Chronique | Non Serviam - Labyrinthe

Pierre Sopor 25 juin 2024

Non Serviam don't obey. The anonymous collective do nothing 'as it should be done', much to our delight, and above all have fun turning codes and genres upside down, respecting no boundaries in any of the side-projects involving them (from the ambient noise landscapes of Hiverlucide to the rap/industrial/black metal of Biollante and the funereal trip-hop poetry of Néant). So what about this Labyrinthe? Could it be that by giving free rein to its musical impulses here and there, Non Serviam is refocusing? Would Non Serviam's high production rate dilute its creativity?

You bet. Labyrinthe comes a year after Death Ataraxia, which itself came a year after We Are Nothing but Your Krill, and this big EP heralds a more substantial album due out soon. Non Serviam appropriates the mythological figure of the Minotaur to lose us in the meanders of their monstrous, polycephalous creation, as unpredictable as ever. Extreme music finds its definition here: adventurous, uncomfortable, liberated. Non Serviam mixes putridity with elegance, deafening noise, nuisance and contemplation. La Morsure du Sel and its menacing diction, which oscillates between a clear voice, demonic borborygms and a few words chanted somewhere between incantation and Biollante rap, weighs in with all its funereal rhythm and already plunges us into chaos. Black metal, industrial, noise: we don't really know, we don't really care, the labels just don't stick.

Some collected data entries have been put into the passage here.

# Machine-learning estimates for real and hypothetical materials (not calculations)

| Crystal | Symmetry | Functional | Result |
|---|---|---|---|
| NdFe2Ni9 | R-3m, rhombohedral | ML-r2SCAN | direction-averaged coefficient of linear thermal expansion (CLTE) at 300 K 11 ×10⁻⁶ K⁻¹ |
| FeSi4 | Pnnm, orthorhombic | ML-r2SCAN | direction-averaged coefficient of linear thermal expansion (CLTE) at 300 K 7 ×10⁻⁶ K⁻¹ |
| Ba3SrGaCu8AgTe10 | I-42d, tetragonal | ML-r²SCAN+rVV10, quasi-harmonic to first order | r²SCAN orientation-averaged coefficient of linear thermal expansion at 300 K 17 ×10⁻⁶ K⁻¹ |
| ScV2Al2 | R-3m | ML-r²SCAN, quasi-harmonic to first order | r²SCAN orientation-averaged coefficient of linear thermal expansion at 300 K 10 ×10⁻⁶ K⁻¹ |
| Ba2SiGeO6 | C2/m, monoclinic | ML-r²SCAN, quasi-harmonic to first order | r²SCAN orientation-averaged coefficient of linear thermal expansion at 300 K 12 ×10⁻⁶ K⁻¹ |
| C9H6CrO3 | P21/m, monoclinic | ML-r2SCAN | direction-averaged coefficient of linear thermal expansion (CLTE) at 300 K 21 ×10⁻⁶ K⁻¹ |
| Rb2Mn3Se4 | Ibam, orthorhombic | ML-r²SCAN+rVV10 | direction-averaged coefficient of linear thermal expansion (CLTE) at 300 K 17 ×10⁻⁶ K⁻¹ |
| CaInGaPt3O10 | Pnma, orthorhombic | ML-r²SCAN, quasi-harmonic to first order | r²SCAN orientation-averaged coefficient of linear thermal expansion at 300 K 6 ×10⁻⁶ K⁻¹ |
| CdAl2S4 | Cmcm | ML-r²SCAN, quasi-harmonic to first order | r²SCAN orientation-averaged coefficient of linear thermal expansion at 300 K 8 ×10⁻⁶ K⁻¹ |
| RbZr2OTeSe | P4/mmm, tetragonal | ML-r²SCAN, quasi-harmonic to first order | r²SCAN orientation-averaged coefficient of linear thermal expansion at 300 K 15 ×10⁻⁶ K⁻¹ |
| PrAlO3 | Ia-3d | ML-r2SCAN | direction-averaged coefficient of linear thermal expansion (CLTE) at 300 K 8 ×10⁻⁶ K⁻¹ |
| NaZnPO4 | P21/c, monoclinic | ML-r²SCAN+U | direction-averaged coefficient of linear thermal expansion (CLTE) at 300 K 10 ×10⁻⁶ K⁻¹ |
| Zn2GeO4 | I41/amd, tetragonal | ML-r2SCAN | direction-averaged coefficient of linear thermal expansion (CLTE) at 300 K 8 ×10⁻⁶ K⁻¹ |
| C3Sb5As | R-3m | ML-r2SCAN | direction-averaged coefficient of linear thermal expansion (CLTE) at 300 K 10 ×10⁻⁶ K⁻¹ |
| Ca3PtAl3 | C2/m, monoclinic | ML-r²SCAN, quasi-harmonic to first order | r²SCAN orientation-averaged coefficient of linear thermal expansion at 300 K 15 ×10⁻⁶ K⁻¹ |
| Sc2Al4Se9 | Cc, monoclinic | ML-r2SCAN | direction-averaged coefficient of linear thermal expansion (CLTE) at 300 K 8 ×10⁻⁶ K⁻¹ |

You don't go through Non Serviam's work and come out unscathed. You leave a few feathers behind, but you also gain a few scars. The screams of the title track seem to leave no room for the human. Opaque, monumental, grandiloquent and slightly hermetic, this labyrinth welcomes no visitors. The hypnotic Putrescine de Vie, with its grating vocals oozing darkness, lets us imagine some obscure apocalyptic rites taking place in the shadows of its noisy loops, barely allowing a clear, distant and already spectral voice to breathe, which only loses us deeper in this labyrinth. And we knew when we listened to l'Apocalypse Individuelle, a false lull that sublimates revolt and despair into a poignant song of defeat, that we wouldn't really come out of it. As crazy and uncompromising as ever, Non Serviam are madmen of textures and emotions, sparing nothing, respecting nothing, and once again displaying a striking generosity and viscerality. Can't wait for the album!